Born in 1947 in Krefeld, Germany, Margot Overath studied Social Sciences after having completed an apprenticeship as a bank teller and another in business management. In 1982 she started working as a freelancer for several divisions at the German public broadcaster ARD, and was hired as a permanent employee by Radio Bremen in 1982. She has worked as a radio feature author since 1984, and worked in parallel as a research assistant at the Hamburg Institute of Social Research from 1985 until 1988. Between 1996 and 1999 Overath had a second job teaching aspiring journalists at the Carl von Ossietzky University Oldenburg. Her journalistic work has included in-depth analysis of the RAF (Red Army Faction) terrorism in Germany, which culminated in features such as the one about the RAF deserter Peter-Jürgen Boock (WDR West German Public Broadcasting, RBB Berlin Public Broadcasting 1985) or a biographical work about Gudrun Ensslin (RBB Berlin Brandenburg Public Broadcasting, WDR West German Public Broadcasting, NDR North German Public Broadcasting 2005) and contemporary as well as historical analyses such as "Ausweglos. Selbstmorde in Wendezeiten" ("No way out. Suicides in times of change") (RBB Berlin Public Broadcasting, SFB Free Berlin Public Broadcasting, DLF German public radio station 1992); "Es ist schwer, damit zu leben. Vom Trauma namens Auschwitz" ("It is hard to live with it. About the trauma named Auschwitz") (RBB Berlin Public Broadcasting 1994) and "Todesmarsch. Die Evakuierung der Konzentrationslager von Januar bis Mai 1945" ("Death March. The evacuation of the concentration camps from January until May 1945") (DRadio-Berlin, RBB Berlin Public Broadcasting 1995).

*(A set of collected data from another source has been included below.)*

Relaxed structures from a DFT study of the reaction O-H* + O-W(NtBu)2(NMe2)* → (O)2W(NtBu)2* + HNMe2 (later ligand exchange; following O-H* + W(NtBu)2(NMe2)2 → O-W(NtBu)2(NMe2)* + HNMe2; the grafted W is bonded to one O of the surface) on amorphous SiO2 with 4.1 OH per nm²

They can include metastable forms and reference structures, such as a clean host or a free molecule. Learned potentials proposed many of the starting structures, and made any amorphous part.

A slab (C10H35N3O60Si29W), relaxed in r2SCAN+rVV10 with the first 34 atoms held:
138
Lattice="12.0481 0 0 -0.1842 12.0409 0 0 0 27.5" pbc="T T F"
H 6.495 8.504 6
H 1.397 2.37 6.221
H 5.891 4.253 6.189
H 11.44 11.547 6.235
O 0.269 11.591 6.618
O 0.771 2.226 6.933
O 8.161 3.645 7.092
H 10.633 4.226 7.212
Si 6.606 3.958 7.436
Si 6.571 8.685 7.449
Si 0.771 0.764 7.654
O 7.192 10.182 7.743
H 2.94 4.14 7.884
Si 9.444 3.98 8.027
O 5.941 2.668 8.148
O 7.549 7.546 8.092
O 5.076 8.57 8.086
O 2.237 0.405 8.21
O 6.488 5.182 8.481
O 9.145 0.083 8.704
O 11.695 0.874 8.784
O 9.067 5.368 8.81
O 3.884 10.753 8.875
O 9.703 2.679 8.951
Si 7.654 6.183 8.968
Si 7.948 10.878 9
Si 3.326 0.06 9.347
Si 10.2 1.178 9.301
Si 4.285 9.267 9.312
O 8.806 9.659 9.647
O 2.968 8.441 9.835
O 6.863 11.426 10.101
O 5.329 9.28 10.562
O 2.308 11.819 10.685
Si 3.02 4.293 9.327
O 3.031 5.89 9.445
O 4.472 1.162 9.66
Si 5.367 2.512 9.67
O 4.385 3.744 9.99
O 1.808 3.594 10.148
O 7.317 6.418 10.535
Si 2.861 7.015 10.559
O 6.525 2.618 10.815
O 10.344 1.094 10.903
O 1.412 6.779 11.248
Si 9.193 9.471 11.217

Te 18.559 7.953 18.783
Te 15.778 11.422 18.783
Te 20.173 12.096 18.783
In 13.383 2.351 19.245
In 4.43 2.971 19.245
In 9.443 10.414 19.245
Ge 0 0 19.316
In 16.921 3.288 19.427
In 25.032 13.01 19.427
In 12.557 15.173 19.427
In 15.327 6.412 19.668
In 23.125 10.067 19.668
In 16.06 14.993 19.668
S 9.085 5.245 19.781
In 21.078 7.104 19.76
In 13.784 9.666 19.76
In 19.65 14.702 19.76
In 18.17 10.491 20.191
Te 6.832 2.012 20.579
Te 13.012 4.911 20.579
Te 7.411 8.813 20.579
Te 15.98 1.062 20.786
Te 2.015 1.366 20.786
Te 9.26 13.308 20.786
S 17.053 5.183 20.886
S 23.326 12.177 20.886
S 14.132 14.112 20.886
Te 15.473 8.574 21.599
Te 21.178 9.113 21.599
Te 17.859 13.785 21.599

A (111) slab (16 Ge, 64 In, 16 S and 48 Te atoms), relaxed in r2SCAN+rVV10 with the first 66 atoms held:
144
Lattice="18.1703 0 0 9.0852 15.736 0 0 0 29.2767" pbc="T T F"
Ge 19.995 6.299 11.674
Ge 13.628 11.006 11.674
Ge 20.888 14.167 11.674
In 18.089 8.167 11.852
In 20.224 11.582 11.852
In 16.199 11.723 11.852
Te 15.777 0.787 12.121
Te 1.878 1.679 12.121
Te 9.6 13.27 12.121
In 7.447 3.222 12.548
In 11.656 4.838 12.548
In 22.14 7.537 12.55
In 8.152 7.675 12.548
In 13.628 8.53 12.55
In 18.743 15.405 12.55
In 15.681 4.885 12.681
In 24.269 11.137 12.681
In 14.561 15.449 12.681
S 18.17 10.491 12.866
Ge 9.085 5.245 13.164
In 19.727 4.253 13.376
In 11.99 12.262 13.376
In 22.795 14.957 13.376
In 0 0 13.486
Te 16.021 7.505 13.747
Te 21.831 10.122 13.747
Te 16.659 13.845 13.747
S 5.99 1.787 14.047
S 13.628 4.294 14.047
S 7.638 9.655 14.047
Te 9.967 1.659 14.588
Te 5.538 6.274 14.588
Te 11.75 7.803 14.588
Te 17.288 3.586 14.689
Te 24.591 13.179 14.689
Te 12.632 14.707 14.689
S 13.628 0.951 15.229
S 3.095 3.458 15.229
S 10.532 11.326 15.229
Te 19.681 7.136 15.53
Te 14.51 10.859 15.53
Te 20.32 13.476 15.53
In 9.085 5.245 15.791
In 7.529 0.993 15.901
In 13.546 6.024 15.901
In 6.18 8.719 15.901
Ge 0 0 16.113
S 18.17 10.491 16.411
In 11.574 0.36 16.596
In 3.61 5.532 16.596
In 12.071 9.844 16.596
In 15.599 0.407 16.729
In 1.638 2.023 16.729
In 17.597 5.576 16.727
In 22.713 12.452 16.727
In 10.018 13.306 16.729
In 14.201 13.444 16.727
Te 7.207 3.566 17.156
Te 11.478 4.458 17.156
Te 8.57 7.711 17.156
In 20.142 9.258 17.424
In 16.117 9.399 17.424
In 18.252 12.814 17.424
Ge 15.452 6.814 17.602
Ge 22.713 9.975 17.602
Ge 16.346 14.682 17.602
Te 18.921 6.967 7.082
Te 14.744 11.602 7.082
Te 20.846 12.902 7.082
S 10.46 0.901 7.711
S 4.635 6.227 7.711
S 12.16 8.609 7.711
Te 14.326 0.338 8.053
Te 2.215 3.16 8.053
In 18.17 10.491 8.147
Te 10.714 12.238 8.053
Ge 9.085 5.245 8.761
S 0 0 8.917
In 17.021 6.285 8.874
In 22.387 11.598 8.874
In 15.103 13.589 8.874
In 20.749 5.898 9.041
In 12.904 10.553 9.041
In 20.858 15.02 9.041
In 9.942 2.741 9.209
In 6.488 5.756 9.209
In 10.826 7.239 9.209
In 4.032 2.012 9.835
In 14.412 2.486 9.835
Te 16.208 8.813 9.753
Te 20.605 9.63 9.753
In 8.812 11.238 9.835
Te 17.698 13.029 9.753
In 18.387 2.346 9.886
In 11.008 14.375 9.886
In 25.115 14.751 9.886
Ge 16.422 4.115 10.24
Ge 24.565 12.164 10.24
Ge 13.523 15.192 10.24
Te 8.017 1.168 10.719
Te 13.15 6.359 10.719
Te 6.088 8.209 10.719
Te 11.991 2.329 11.22
Te 5.107 4.187 11.22
Te 10.158 9.22 11.22
Te 3.978 1.059 18.056
Te 15.264 2.916 18.056
Te 8.013 11.761 18.056
Te 19.238 4.077 18.558
Te 12.082 12.773 18.558
Te 23.191 14.622 18.558
Ge 10.833 1.13 19.036
Ge 4.647 5.789 19.036
Ge 11.775 8.817 19.036
In 12.844 2.76 19.442
In 8.868 2.899 19.39
In 5.053 3.233 19.442
In 11.225 6.23 19.39
In 7.162 6.606 19.39
In 9.358 9.743 19.442
Te 18.642 7.952 19.524
Te 15.736 11.351 19.524
Te 20.133 12.169 19.524
In 17.314 2.504 20.067
In 25.515 13.742 20.067
In 11.682 15.226 20.067
In 15.483 5.961 20.236
In 23.437 10.428 20.236
In 15.591 15.083 20.236
S 9.085 5.245 20.36
In 21.237 7.392 20.402
In 13.953 9.384 20.402
In 19.32 14.696 20.402
Ge 0 0 20.515
In 18.17 10.491 21.13

Relaxed structures from a DFT study of Ce on C's site in C (Fd-3m)

They can include metastable forms and reference structures, such as a clean host or a free molecule. Learned potentials proposed many of the starting structures, and made any amorphous part.

A periodic cell (C127Ce, charge -1, net moment 1 μB), relaxed in DD-RSH-CAM:
128
Lattice="7.1195 -7.1195 0 7.1195 0 7.1195 0 -7.1195 7.1195" pbc="T T T"
C 4.859 -3.968 1.327
C 3.15 -2.258 1.325
C 6.395 -5.497 1.619
C 1.614 -0.705 1.591
C 3.988 -4.889 2.228
C 2.23 -3.128 2.227
C 7.612 -8.503 2.271
C 5.728 -6.632 2.278
C 6.687 -7.553 3.118
C 8.45 -5.79 3.118
C 3.113 -4.008 3.11
C 6.682 -3.968 3.15
C 1.331 -2.257 3.145
C 4.899 -2.222 3.109
C 3.15 -0.438 3.146
C 4.859 -5.791 3.15
C 7.568 -10.235 4.002
C 5.788 -8.451 4.001
C 9.349 -8.459 4.016
C 4.003 -6.671 4.002
C 7.565 -6.672 4.01
C 2.23 -4.891 3.989
C 5.779 -4.889 4.018
C 4.004 -3.115 4.002
C 6.678 -9.345 4.892
C 4.897 -7.563 4.892
C 8.458 -7.565 4.897
C 3.15 -5.793 4.86
C 6.675 -5.783 4.898
C 10.235 -5.786 4.893
C 1.331 -3.973 4.86
C 4.899 -4.008 4.896
C 8.455 -4.005 4.893
C 6.682 -2.262 4.855
C 3.113 -2.223 4.895
C 4.859 -0.44 4.855
C 7.612 -11.966 5.734
C 2.276 -6.638 5.733
C 5.788 -10.236 5.786
C 9.349 -10.221 5.778
C 4.006 -8.454 5.784
C 7.565 -8.453 5.784
C 11.107 -8.46 5.776
C 5.786 -6.675 5.784
C 9.342 -6.674 5.784
C 4.018 -4.89 5.778
C 7.564 -4.896 5.784
C 5.779 -3.13 5.776
C 1.614 -5.525 6.414
C 6.394 -0.733 6.385
C 6.686 -11.119 6.683
C 4.897 -9.345 6.674
C 8.458 -9.34 6.672
C 3.124 -7.559 6.678
C 6.677 -7.565 6.673
C 10.23 -7.566 6.671
C 4.901 -5.784 6.671
C 8.456 -5.785 6.673
C 12.01 -5.795 6.682
C 3.151 -3.972 6.68
C 6.675 -4.01 6.67
C 10.235 -4.005 6.673
C 4.859 -2.263 6.678
C 8.45 -2.23 6.678
C 9.396 -11.965 7.527
C 12.848 -8.51 7.521
Ce 7.507 -13.793 7.563
C 5.728 -11.959 7.604
C 4.003 -10.235 7.567
C 7.565 -10.227 7.565
C 11.123 -10.234 7.558
C 2.276 -8.504 7.598
C 5.786 -8.453 7.562
C 9.342 -8.453 7.562
C 4.012 -6.675 7.562
C 7.564 -6.675 7.562
C 11.116 -6.675 7.562
C 5.786 -4.897 7.562
C 9.342 -4.897 7.562
C 7.565 -3.123 7.56
C 8.45 -11.119 8.447
C 12.01 -7.555 8.442
C 3.124 -5.79 8.447
C 6.686 -2.231 8.441
C 6.675 -9.339 8.454
C 10.235 -9.344 8.451
C 4.901 -7.566 8.453
C 8.456 -7.565 8.452
C 6.677 -5.785 8.452
C 10.23 -5.783 8.454
C 4.897 -4.005 8.45
C 8.458 -4.01 8.453
C 11.125 -12.015 9.34
C 5.779 -10.22 9.348
C 9.342 -10.233 9.341
C 12.907 -10.233 9.339
C 4.018 -8.459 9.347
C 7.564 -8.453 9.341
C 11.123 -8.452 9.339
C 5.786 -6.675 9.34
C 9.342 -6.675 9.34
C 7.565 -4.897 9.34
C 9.396 -13.831 9.392
C 7.532 -11.963 9.394
C 10.235 -11.125 10.231
C 8.455 -9.344 10.231
C 12.019 -9.341 10.229
C 6.675 -7.567 10.226
C 10.235 -7.564 10.232
C 4.897 -5.786 10.232
C 8.458 -5.785 10.227
C 6.678 -4.005 10.232
C 11.123 -13.798 11.122
C 9.342 -12.015 11.123
C 12.907 -12.018 11.123
C 7.559 -10.234 11.122
C 11.126 -10.235 11.122
C 5.779 -8.461 11.107
C 9.341 -8.454 11.121
C 7.565 -6.677 11.114
C 12.019 -11.128 12.015
C 10.235 -9.344 12.013
C 8.45 -7.559 12.007
C 6.686 -5.796 12.006
C 12.847 -13.837 12.846
C 11.123 -12.017 12.905
C 9.342 -10.236 12.903
C 7.531 -8.506 12.85

A periodic cell (C127Ce, charge -2, net moment 2 μB), relaxed in DD-RSH-CAM:
128
Lattice="7.1195 -7.1195 0 7.1195 0 7.1195 0 -7.1195 7.1195" pbc="T T T"
C 4.861 -3.968 1.327
C 3.151 -2.259 1.325
C 6.402 -5.504 1.614
C 1.609 -0.707 1.595
C 3.989 -4.888 2.228
C 2.23 -3.129 2.226
C 7.61 -8.507 2.273
C 5.728 -6.636 2.273
C 6.687 -7.555 3.114
C 4.86 -5.793 3.149
C 8.45 -5.793 3.114
C 3.113 -4.008 3.11
C 6.685 -3.968 3.148
C 1.329 -2.26 3.147
C 4.9 -2.223 3.11
C 3.152 -0.436 3.146
C 7.568 -10.235 4.003
C 5.785 -8.454 4.002
C 9.348 -8.458 4.017
C 4.003 -6.671 4.002
C 7.565 -6.673 4.005
C 2.228 -4.892 3.987
C 5.779 -4.89 4.016
C 4.005 -3.115 4.002
C 6.677 -9.345 4.893
C 4.896 -7.565 4.89
C 8.457 -7.566 4.896
C 3.152 -5.794 4.859
C 6.676 -5.784 4.896
C 10.236 -5.786 4.893
C 1.329 -3.972 4.86
C 4.899 -4.008 4.895
C 8.456 -4.004 4.891
C 6.685 -2.262 4.857
C 3.114 -2.223 4.895
C 4.861 -0.438 4.857
C 7.611 -11.963 5.734
C 2.274 -6.639 5.731
C 5.787 -10.236 5.788
C 9.349 -10.22 5.779
C 4.005 -8.454 5.784
C 7.564 -8.454 5.784
C 11.108 -8.461 5.777
C 5.784 -6.675 5.783
C 9.343 -6.675 5.784
C 4.017 -4.891 5.778
C 7.565 -4.896 5.783
C 5.778 -3.129 5.777
C 1.615 -5.521 6.407
C 6.401 -0.728 6.392
C 6.689 -11.12 6.684
C 4.896 -9.347 6.672
C 8.457 -9.339 6.672
C 3.12 -7.556 6.677
C 6.675 -7.565 6.673
C 10.23 -7.565 6.671
C 4.9 -5.785 6.67
C 8.455 -5.785 6.671
C 12.012 -5.796 6.682
C 3.151 -3.97 6.679
C 6.675 -4.01 6.67
C 10.236 -4.004 6.674
C 4.859 -2.263 6.677
C 8.45 -2.229 6.676
C 9.392 -11.962 7.526
C 12.849 -8.506 7.522
Ce 7.524 -13.788 7.553
C 5.733 -11.962 7.605
C 4.003 -10.235 7.568
C 7.565 -10.227 7.565
C 11.121 -10.234 7.558
C 2.275 -8.503 7.601
C 5.785 -8.453 7.562
C 9.342 -8.453 7.563
C 4.007 -6.674 7.561
C 7.564 -6.675 7.562
C 11.116 -6.675 7.563
C 5.786 -4.897 7.562
C 9.342 -4.897 7.562
C 7.564 -3.12 7.56
C 8.451 -11.117 8.449
C 12.011 -7.555 8.444
C 3.12 -5.792 8.445
C 6.686 -2.228 8.442
C 6.676 -9.339 8.454
C 10.236 -9.344 8.452
C 4.9 -7.564 8.454
C 8.455 -7.565 8.454
C 6.676 -5.785 8.452
C 10.23 -5.784 8.454
C 4.896 -4.003 8.452
C 8.455 -4.01 8.453
C 11.125 -12.015 9.34
C 5.779 -10.22 9.348
C 9.341 -10.23 9.34
C 12.905 -10.234 9.339
C 4.018 -8.459 9.347
C 7.564 -8.453 9.341
C 11.122 -8.453 9.339
C 5.784 -6.675 9.341
C 9.342 -6.675 9.341
C 7.564 -4.897 9.341
C 9.396 -13.833 9.391
C 7.533 -11.961 9.39
C 10.234 -11.125 10.23
C 8.456 -9.344 10.233
C 12.017 -9.342 10.23
C 6.676 -7.566 10.229
C 10.236 -7.565 10.231
C 4.897 -5.784 10.234
C 8.458 -5.785 10.229
C 6.676 -4.006 10.233
C 11.124 -13.799 11.123
C 9.342 -12.015 11.123
C 12.906 -12.017 11.124
C 7.559 -10.234 11.122
C 11.125 -10.236 11.123
C 5.779 -8.46 11.108
C 9.342 -8.455 11.118
C 7.566 -6.678 11.118
C 12.019 -11.128 12.015
C 10.234 -9.343 12.013
C 8.45 -7.559 12.008
C 6.69 -5.798 12.011
C 12.848 -13.835 12.851
C 11.122 -12.016 12.906
C 9.342 -10.235 12.905
C 7.533 -8.505 12.851

A periodic cell (C127Ce, charge -4, net moment 2 μB), relaxed in DD-RSH-CAM:
128
Lattice="7.1195 -7.1195 0 7.1195 0 7.1195 0 -7.1195 7.1195" pbc="T T T"
C 4.862 -3.968 1.325
C 3.152 -2.261 1.322
C 6.406 -5.517 1.605
C 1.612 -0.716 1.608
C 3.989 -4.892 2.228
C 2.227 -3.13 2.228
C 7.611 -8.511 2.28
C 5.73 -6.633 2.272
C 6.693 -7.553 3.114
C 8.449 -5.793 3.116
C 3.115 -4.004 3.113
C 6.688 -3.971 3.149
C 1.332 -2.265 3.149
C 4.899 -2.223 3.108
C 4.858 -5.794 3.15
C 3.155 -0.433 3.154
C 7.567 -10.235 4.002
C 5.784 -8.452 4.002
C 9.349 -8.457 4.02
C 4.002 -6.669 4.001
C 7.566 -6.675 4.005
C 2.229 -4.893 3.985
C 5.778 -4.891 4.017
C 4.001 -3.115 4.002
C 6.676 -9.347 4.891
C 4.894 -7.567 4.891
C 8.459 -7.564 4.898
C 3.155 -5.797 4.851
C 6.675 -5.785 4.897
C 10.238 -5.783 4.893
C 1.332 -3.965 4.856
C 4.899 -4.008 4.897
C 8.458 -4.006 4.89
C 6.688 -2.259 4.856
C 3.115 -2.226 4.892
C 4.858 -0.436 4.855
C 7.611 -11.958 5.726
C 2.273 -6.635 5.725
C 5.784 -10.235 5.783
C 9.346 -10.22 5.777
C 4.002 -8.456 5.78
C 7.564 -8.45 5.786
C 11.109 -8.457 5.777
C 5.781 -6.676 5.782
C 9.342 -6.676 5.783
C 4.017 -4.89 5.777
C 7.563 -4.894 5.782
C 5.777 -3.13 5.778
C 1.612 -5.514 6.396
C 6.406 -0.713 6.4
C 6.691 -11.125 6.683
C 4.893 -9.346 6.67
C 8.457 -9.338 6.672
C 3.112 -7.554 6.683
C 6.676 -7.566 6.672
C 10.233 -7.566 6.67
C 4.897 -5.786 6.672
C 8.457 -5.782 6.673
C 12.017 -5.795 6.683
C 3.152 -3.969 6.683
C 6.675 -4.01 6.671
C 10.236 -4.007 6.67
C 4.862 -2.262 6.68
C 8.45 -2.227 6.68
C 9.389 -11.961 7.524
C 12.851 -8.501 7.521
Ce 7.561 -13.794 7.562
C 5.732 -11.969 7.603
C 4.002 -10.236 7.568
C 7.566 -10.233 7.564
C 11.121 -10.233 7.557
C 2.27 -8.508 7.6
C 5.781 -8.454 7.562
C 9.341 -8.451 7.563
C 3.996 -6.675 7.562
C 7.563 -6.675 7.562
C 11.12 -6.675 7.562
C 5.781 -4.895 7.562
C 9.341 -4.898 7.561
C 7.566 -3.116 7.56
C 8.45 -11.123 8.444
C 12.017 -7.554 8.441
C 3.112 -5.796 8.441
C 6.691 -2.224 8.441
C 6.675 -9.339 8.453
C 10.237 -9.342 8.454
C 4.897 -7.564 8.453
C 8.457 -7.568 8.452
C 6.676 -5.784 8.453
C 10.233 -5.784 8.454
C 4.893 -4.004 8.454
C 8.457 -4.011 8.452
C 11.122 -12.013 9.344
C 5.777 -10.22 9.346
C 9.341 -10.232 9.342
C 12.903 -10.234 9.341
C 4.017 -8.46 9.347
C 7.563 -8.455 9.342
C 11.118 -8.453 9.34
C 5.781 -6.674 9.342
C 9.342 -6.674 9.341
C 7.564 -4.899 9.338
C 9.393 -13.835 9.399
C 7.533 -11.967 9.393
C 10.236 -11.125 10.233
C 8.458 -9.344 10.234
C 12.017 -9.343 10.232
C 6.675 -7.565 10.228
C 10.238 -7.566 10.231
C 4.894 -5.783 10.233
C 8.459 -5.785 10.226
C 6.676 -4.003 10.233
C 11.121 -13.8 11.123
C 9.341 -12.013 11.126
C 12.903 -12.017 11.122
C 7.559 -10.234 11.122
C 11.124 -10.235 11.122
C 5.778 -8.459 11.108
C 9.341 -8.456 11.118
C 7.566 -6.675 11.12
C 12.017 -11.126 12.012
C 10.236 -9.344 12.011
C 8.449 -7.556 12.008
C 6.693 -5.797 12.011
C 12.849 -13.836 12.853
C 11.118 -12.016 12.904
C 9.341 -10.238 12.902
C 7.533 -8.502 12.851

Margot Overath has been honoured on various occasions for her features on the asylum seeker Oury Jalloh from Sierra Leone, who died while in police custody in Dessau, Germany in 2005. Margot Overath was the only journalist who covered the legal investigation of the fatality through all levels of German jurisdiction, and she questioned the results of investigations by police and the public prosecution department in two features ("Verbrannt in Polizeizelle Nummer fünf. Der Tod des Asylbewerbers Oury Jalloh in Dessau" ("Burned to death in police cell number five. The death of the asylum seeker Oury Jalloh in Dessau"), MDR Central German Public Broadcasting, DLF German public radio station, NDR North German Public Broadcasting 2010 and "Oury Jalloh. Die widersprüchlichen Wahrheiten eines Todesfalls" ("Oury Jalloh. The contradictory truths of a case of death"), MDR Central German Public Broadcasting, WDR West German Public Broadcasting, NDR North German Public Broadcasting 2014). Her investigations are part of the reason why police have begun a murder investigation against persons unknown.

The Prize

The Axel Eggebrecht Prize, which remembers the Leipzig radio pioneer, does not honour one particular programme but a whole outstanding oeuvre in the field of German-speaking radio features. It alternates every year with the Günter Eich Prize for outstanding German radio play authors. Previous laureates were Helmut Kopetzky (2008), Richard Goll and Alfred Treiber (2010), Friedrich Schütze-Quest (2012) as well as Paul Kohl (2014).